On July 28, 2016, the Constitutional Court rejected all the petitioners’ claims and upheld the Act.  (2015 Hunma 236, Con. Ct. (July 28, 2016), Constitutional Court website (in Korean).)  The Court ruled that the law does not violate the freedom of action and equal rights guaranteed in the Constitution by including journalists and private school workers within the scope of “public officials.”  (Myo-ja Ser, Constitutional Court Upholds Antigraft Law, KOREA JOONGANG DAILY (July 29, 2016).)

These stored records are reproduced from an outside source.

Calculated properties

crystal, symmetry, system, theory, remark, result
TiWAl4, Amm2, -, DFT (PBE), -, a-axis lattice constant 4.049 angstrom; b lattice parameter 3.853 angstrom; c 11.96 angstrom
MgMnS2, Cm, -, SCAN, not the ground state, magnetic moment 1.25 μ_B/atom
ScZnInO4, R3m, "Ga substituting for Zn, 1 in 4", DFT-LDA, doubtful, M_tot per cell 0.109 μB; maximum atom-resolved spin moment 0.025 μB
PbCdSe2, "P4/mmm, No. 123", -, DFT (PBEsol), -, electronic DOS in a window of about ±0.4 eV centered on the Fermi energy 0.169 states/eV per atom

PET-OMat-S (machine-learned potential) run on PtCu₃Al₆ (space group P3m1, No. 156), -1.2% biaxial strain parallel to (0001) finished: energy relative to the unstrained cell = 3.267 meV/atom, mean in-plane stress, positive in tension = -2.952 GPa
PBEsol run on ScGaH4F2 (space group I4/mmm) (remark: without LO-TO splitting) finished: top optical phonon = 1953 cm⁻¹
r2SCAN run on cobalt phosphosulfide (space group Pmn2₁, No. 31) finished: energy of formation = -0.62 eV per atom
AM05 run on ordered Ta₀.₅Nb₀.₅N (space group Imm2, No. 44), +2.4% biaxial strain parallel to (001) finished: density of states within about 0.2 eV of the Fermi level = 0.054 states/eV per atom
r2SCAN run on CdAl₄P₄S (space group R3m, No. 160) finished: hole mass (harmonic mean over directions) = 0.438 m_e
SevenNet-l3i5 (machine-learned potential) run on Sr₃Pd₃Ga₂Sn (space group Amm2, No. 38) finished: volume = 23.6 Å³ per atom
PBEsol run on Ca₂CoZnO₆ (space group C2/m, No. 12) finished: net moment = 0.30 μB per atom
SevenNet-0 (machine-learned potential) run on Ba₄SrMgN₂Bi₂ (space group Cmmm, No. 65) finished: energy of formation = -0.79 eV per atom
HSE06 run on In4Ga2P5As (space group P3m1), +4.5% uniaxial strain along [1-100] finished: volume = 24.9 Å³ per atom
r2SCAN run on ScInGa2S6 (space group Imm2) finished: hole mass (harmonic mean over directions) = 0.382 m_e
HSE06 run on mercury selenide (space group P3₂21, No. 154), +2.4% strain applied along the [11̄00] axis finished: lattice constant a = 4.602 Å, lattice constant c = 9.907 Å, density = 7.779 g/cm³, mean distance to the nearest neighbour = 2.489 Å, shortest distance from Hg to its first shell of neighbours = 2.487 Å, longest distance from Hg to its first shell of neighbours = 2.493 Å [lab value: unstrained HgSe (cubic, F-43m): density 8.21 g/cm³ (298 K)]
PET-OMat-S (machine-learned potential) run on UIrSn2 (space group Immm) finished: volume = 23.3 Å³ per atom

The Act is scheduled to come into force on September 28, 2016.  On May 13, 2016, the Anti-Corruption and Civil Rights Commission (ACRC) announced that it had drawn up a draft Enforcement Decree for the Improper Solicitation and Graft Act that stipulates detailed guidelines for the Act.  (What’s New: ACRC Announces Draft Enforcement Decree of the Improper Solicitation and Graft Act, ACRC (May 13, 2016).)  The Act states that the limits on the value of food and drink, gifts, or other items that may legally be offered to facilitate the performance of duties or to fulfill social obligations, rituals, or celebrations and funerals would be determined by decree.  The draft Decree stated that the acceptable limits were KRW30,000 (about US$27) for food, KRW50,000 (about US$45) for gifts, and KRW100,000 (about US$90) for Celebrations and funerals.  (Id.)

The enforcement of the Act “is expected to bring major changes to Korean society where gifts and expensive meals still constitute vital elements of business.”  (Min-ho Jung & Ha-young Choi, Korea Faces Major Changes on Anti-Graft Law, KOREA TIMES (July 30, 2016).)